# [What you need to do]
List every full URL that appears in the message about putting a timestamp or revision number into image URLs, keeping the order in which they occur.

Brion Vibber wrote:
One possibility is to embed the timestamp into the URL. So the goatse version might be: http://upload.wikimedia.org/wikipedia/en/2005/10/23/074223/Puppy.jpg
and the reverted image would get a different URL, a few minutes later: http://upload.wikimedia.org/wikipedia/en/2005/10/23/074506/Puppy.jpg
Alternative but very similar idea would be to embed the revision number in the URL, instead of the upload timestamp:
Example original: http://upload.wikimedia.org/wikipedia/en/P/1/Puppy.jpg
Example revised: http://upload.wikimedia.org/wikipedia/en/P/2/Puppy.jpg
Then internally there needs to be some translation/lookup table from image name --> current revision number, as opposed to a lookup table for image name --> upload date. (Integers are smaller than dates, so small memory saving perhaps).
Possibility of a very very very small bandwidth saving from slightly shorter URLs.

# [Supplied material]

{"compound": "Sr2MgGa3Al4", "space_group": "C222, No. 21", "method": "v2-sregTM", "density of states within about 0.4 eV of the Fermi level [states/eV per atom]": 0.273}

First-principles data

Calculations on La1 Pt2 Y1 [Amm2, no. 38] with r²SCAN yield a unit cell dimension a of 4.524 Å, a b of 3.877 Å, a c lattice constant of 10.80 Å, a mass per unit volume of 10.83 g/cm^3, a mean nearest-neighbour distance of 2.957 Å and a minimum distance from Y to its nearest neighbors of 2.996 Å.
With r²SCAN, we obtain for Pb3S2Se [C2/c] (-1.6% biaxial strain in the (001) plane) a unit cell dimension a of 7.278 Å, a b of 12.63 Å, a c lattice constant of 7.496 Å, a mass per unit volume of 7.793 g/cm^3, a mean nearest-neighbour distance of 2.972 Å and a minimum distance from S to its nearest neighbors of 2.945 Å.
With r²SCAN, we obtain for Si1 Ti5 [Cmmm, no. 65] a unit cell dimension a of 3.907 Å, a b of 12.98 Å, a c lattice constant of 3.813 Å, a mass per unit volume of 4.593 g/cm^3, a mean nearest-neighbour distance of 2.731 Å and a mean separation ⟨d⟩ between silicon and its 12 closest neighbors of 2.815 Å.
With r²SCAN, we obtain for TaNbCu3Al3 [P4mm] a unit cell dimension a of 3.845 Å, a c lattice constant of 7.917 Å, a mass per unit volume of 7.738 g/cm^3, a mean nearest-neighbour distance of 2.632 Å, a minimum distance from Cu to its nearest neighbors of 2.558 Å and a d_max from Cu to its first coordination shell of 2.920 Å.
First-principles data

When AcCsTe2 (Cmcm, #63) is calculated with DFT-HSE06, the calculated VBM–CBM gap is 2.62 eV.
When Cu3MgNi3Sc5 (Imm2, #44) is calculated with DFT-r2SCAN, the calculated VBM–CBM gap is 0.00 eV.
When TaMo3 (P4/nmm) is calculated with SCAN+rVV10, the calculated VBM–CBM gap is 0.00 eV.
When CoTa8 (110) (I4/mmm, #139) (6.8 Å film) is calculated with DFT-HSE06, the calculated VBM–CBM gap is 0.00 eV.
We ran DFT-HSE06 on BaCuSe3Sn (001) (P2_1/m, #11) (8.6 Å film) (remark: doubtful: the cells may differ in a second way, such as a distortion that only some of them made, so their differences needn't come from the stated change) and found that its calculated VBM–CBM gap is 0.00 eV.
We ran rev-vdW-DF2 on HfMoS6Zr (P312, #149) and found that its calculated VBM–CBM gap is 0.00 eV.
We ran HSEsol on a slab cut parallel to the (100) plane of Ni5Pt4 (about 8 Å thick ({110} on the underlying cubic axes)) and found that its calculated VBM–CBM gap is 0.00 eV.
When AgCePb (P6_3mc, #186) is calculated with DFT (LDA), the calculated VBM–CBM gap is 0.00 eV.
When the (100) surface of BaCaZnP2 (Cmc21) (4.2 Å film) is calculated with DFT-HSE06, the calculated VBM–CBM gap is 1.53 eV.
When AuCuSi2Y2 (P-6m2, #187) is calculated with SOGGA, the calculated VBM–CBM gap is 0.00 eV.
When PdPt2Zn3Zr3 (10-10) (P-62m, #189) (6.2 Å film) is calculated with r2SCAN+SOC, the calculated VBM–CBM gap is 0.00 eV.
When AgAuCu2 (P4/mmm, #123) is calculated with DFT-PBEsol, the calculated VBM–CBM gap is 0.00 eV.
When the (10-10) surface of SrAu2In (P63/mmc) (12.4 Å film) is calculated with DFT-HSE06, the calculated VBM–CBM gap is 0.00 eV.
We ran DFT-HSE06 on Al2SrTe4 (100) (I422, #97) (12.3 Å film) and found that its calculated VBM–CBM gap is 2.59 eV.
When the (100) surface of GaAl2As3 (Pmn21) (8.0 Å film) is calculated with optB86b-vdW, the calculated VBM–CBM gap is 1.12 eV.
We ran DFT-HSE06 on NaS2Zr (11-20) (R-3m, #166) (5.4 Å film) and found that its calculated VBM–CBM gap is 0.00 eV.
When GaLaO4Sr (100) (I4mm, #107) (9.6 Å film) is calculated with DFT-PBEsol, the calculated VBM–CBM gap is 2.62 eV.
We ran MGGAC on the (100) surface of Ca2MoO5 (C2) (8.6 Å film) and found that its calculated VBM–CBM gap is 3.35 eV.
When ordered In0.25Al0.75P0.75Sb0.25 (Pm, #6) is calculated with DFT-PBEsol, the calculated VBM–CBM gap is 0.50 eV.
We ran DFT-HSE06 on In6Sn (10-10) (R-3, #148) (8.1 Å film) and found that its calculated VBM–CBM gap is 0.00 eV.
When Ir3Sc2Y (P4/mmm, #123) is calculated with DFT-PBEsol, the calculated VBM–CBM gap is 0.00 eV.
We ran DFT-HSE06 on the (100) surface of Pb4S3Se (P21/m) (7.9 Å film) and found that its calculated VBM–CBM gap is 1.83 eV.
We ran DFT-HSE06 on Bi2In3O4Sc (Amm2, #38) and found that its calculated VBM–CBM gap is 0.00 eV.
We ran DFT-HSE06 on the (010) surface of YB2C (Pbam) (13.6 Å film) and found that its calculated VBM–CBM gap is 0.00 eV.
DFT results

At the PET-OMAD-S (machine-learned potential) level, PtPdSi2 (space group No. 26) (remark: without LO-TO splitting) shows a top optical phonon of 391 cm⁻¹. At the PET-MAD-S 1.6 (machine-learned potential) level, W3GeSi5 (space group No. 44) (remark: without LO-TO splitting) shows a top optical phonon of 450 cm⁻¹. At the SevenNet-0 (machine-learned potential) level, NaBiSeTe (space group No. 160) (remark: without LO-TO splitting) shows a top optical phonon of 144 cm⁻¹. At the EAM (force field) level, Fe2CoCu (space group No. 47) (remark: without LO-TO splitting) shows a top optical phonon of 284 cm⁻¹. At the MACE-MPA-0 (machine-learned potential) level, Zn3SSeTe (space group No. 156) (remark: without LO-TO splitting) shows a top optical phonon of 278 cm⁻¹. At the EAM (force field) level, FePtNi2 (space group No. 47) (remark: without LO-TO splitting) shows a top optical phonon of 295 cm⁻¹. At the PET-OMAD-S (machine-learned potential) level, sodium tetraselenophosphate (space group No. 114) (remark: without LO-TO splitting) shows a top optical phonon of 427 cm⁻¹. At the PBE level, InGa2Al2As5 (space group No. 160) (remark: without LO-TO splitting) shows a top optical phonon of 356 cm⁻¹. At the PET-MAD-S 1.6+D3(BJ) (machine-learned potential) level, HfPtSe4 (space group No. 12) (remark: without LO-TO splitting) shows a top optical phonon of 227 cm⁻¹. According to SevenNet-0 (machine-learned potential), MnFeNi2 (space group No. 47) (remark: not the ground state; without LO-TO splitting) has a top optical phonon of 260 cm⁻¹. According to PBE, NiCuAl2 (space group No. 123) (remark: without LO-TO splitting) has a top optical phonon of 341 cm⁻¹. According to Stillinger-Weber (force field), CdZn4S5 (space group No. 160) (remark: without LO-TO splitting) has a top optical phonon of 463 cm⁻¹.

Computed values

crystal & symmetry & system & method & remark & result & expt. \\
\hline
cubic YFeF6 & Fm-3m & (001) surface, 12.3 Å thick & LDA & - & ionization potential 7.24 eV & - \\
trigonal Mg3Cd3Se2Te4 & P3m1 & In atom occupying a Cd lattice site (site 1 of 3), 1 out of 9 & HSE06 & doubtful & M_tot per cell 0.500 μB; maximum local spin moment 0.141 μB & - \\
tetragonal SrRuP & P4/nmm & - & HSE06 & - & density of electronic states g(E) within roughly 0.4 eV on either side of the Fermi level 0.393 states/eV per atom & - \\
monoclinic In4NP2As & Pm & - & HSE06 & - & computed HOMO-LUMO energy gap ΔE_HL 0.090 eV & - \\
L12 PdCu3 & Pm-3m & (311) surface, 6.6 Å thick & r²SCAN+SOC & - & WF 4.67 eV & - \\
cubic CdZrF6 (cadmium hexafluorozirconate) & Fm-3m & (001) surface, 12.7 Å thick & r²SCAN+rVV10 & - & ionization potential 9.91 eV & - \\
hexagonal FeZn2Ga6 & P-62m & - & MS-B86bl & - & computed bandgap energy 0.00 eV & - \\
monoclinic ZnBi2F8 & C2/m & (010) surface, 7.3 Å thick & r²SCAN+D3(BJ) & - & EA 3.04 eV & - \\
tetragonal FePt2Ga & I4/mmm & (100) surface, 3.9 Å thick & SCAN+rVV10 & doubtful & spin polarization near the Fermi level -46.47 % & - \\
tetragonal CdFe2O4 (cadmium iron oxide) & I4_1/amd & neutral Fe-site vacancy, 28-atom supercell & HSE06 & - & computed largest energy gap near the Fermi level 0.823 eV; computed HOMO-LUMO energy gap ΔE_HL 0.000 eV; M_tot per cell 2 μB; maximum local spin moment 4.202 μB & CdFe2O4 (Fd-3m): band gap = 2.3 eV (n-type electrode) \\
RhPtPd4 & C2/m & (001) surface, 8.4 Å film & r²SCAN & - & surface energy 1.78 J m-2 & - \\
Hf3Rh2PdGaAl2 & Cm & Co substituting for Rh, 1 in 6 & PET-OMat-S (machine-learned potential) & - & ΔE_sub 0.87 eV & - \\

Calculated properties

Compound & System & Theory & Remark & Initial-state ΔBE(Zn 1s) vs. the Zn mean in the defect-free film [eV] & Initial-state Zn 1s core-level shift (CLS) from the same atom's binding energy in the pristine structure [eV] \\
\hline
InGaZnO$_4$ (amorphous, low density, 4.75 g/cm³) & Zn atom (bonded to 4 O; 3.31 Å from the defect) at interstitial H (charge +1; as a hydroxyl; nearest metals Ga at 2.4 Å, In at 2.6 Å, Zn at 2.8 Å, Ga at 3.2 Å and Zn at 3.3 Å) & DFT (r2SCAN) & not checked against measurements; a learned potential made the glass; without the cell's charged background, about 0.2 eV higher per unit of positive charge; with the core hole its sign may differ & 0.35 & 0.16 \\
amorphous mixed oxide of indium, gallium and zinc in the atomic proportions 1:1:4 & Zn atom (bonded to 4 O; 3.57 Å from the defect) at interstitial H (charge +1; as a hydroxyl; nearest metals Zn at 2.3 Å, Zn at 2.5 Å, Zn at 2.5 Å, In at 2.6 Å and Ga at 2.7 Å) & DFT (r2SCAN) & not checked against measurements; a learned potential made the glass; without the cell's charged background, about 0.2 eV higher per unit of positive charge; with the core hole its sign may differ & -0.04 & 0.04 \\
amorphous In-Ga-Zn oxide (In:Ga:Zn = 5:1:3) & Zn atom (bonded to 4 O; 3.39 Å from the defect) at interstitial H (charge -1; as a hydroxyl; nearest metals Zn at 2.4 Å, Zn at 2.4 Å, In at 2.7 Å, In at 2.7 Å and Ga at 2.7 Å) & DFT (r2SCAN) & not checked against measurements; a learned potential made the glass; it may ionize in a larger cell; metals trap two of the electrons, and in HSE06 such forms are almost never as stable as charge +1; without the cell's charged background, about 0.2 eV higher per unit of positive charge; with the core hole its sign may differ & 0.37 & 0.18 \\
amorphous mixed oxide of indium, gallium and zinc in the atomic proportions 1:1:2 & Zn atom (bonded to 4 O; 3.29 Å from the defect) at an O vacancy holding two H (charge 0; as two H on metals; the missing O was bonded to 2 In and 2 Zn; nearest metals Zn at 2.1 Å, Zn at 2.2 Å, In at 2.2 Å, In at 2.5 Å and Zn at 3.5 Å) & DFT (r2SCAN) & not checked against measurements; a learned potential made the glass; with the core hole its sign may differ & 0.19 & -0.10 \\
amorphous In-Zn oxide (In:Zn = 1:1) & Zn atom (bonded to 4 O; 2.24 Å from the defect) at interstitial H (charge +1; as a hydroxyl; nearest metals Zn at 2.2 Å, Zn at 2.4 Å, Zn at 2.5 Å, In at 2.6 Å and In at 2.7 Å) & DFT (r2SCAN) & not checked against measurements; a learned potential made the glass; includes a lasting rearrangement of the glass; without the cell's charged background, about 0.2 eV higher per unit of positive charge; with the core hole its sign may differ & 0.10 & 0.11 \\
amorphous In-Zn oxide (In:Zn = 1:3) & Zn atom (bonded to 4 O; 3.68 Å from the defect) at an O vacancy (charge +2; the missing O was bonded to 1 In and 3 Zn; nearest metals Zn at 2.0 Å, Zn at 2.3 Å, In at 2.6 Å, Zn at 2.7 Å and Zn at 3.3 Å) & DFT (r2SCAN) & not checked against measurements; a learned potential made the glass; without the cell's charged background, about 0.2 eV higher per unit of positive charge; with the core hole its sign may differ & -0.01 & -0.10 \\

# [Exercise answer]
http://upload.wikimedia.org/wikipedia/en/2005/10/23/074223/Puppy.jpg
http://upload.wikimedia.org/wikipedia/en/2005/10/23/074506/Puppy.jpg
http://upload.wikimedia.org/wikipedia/en/P/1/Puppy.jpg
http://upload.wikimedia.org/wikipedia/en/P/2/Puppy.jpg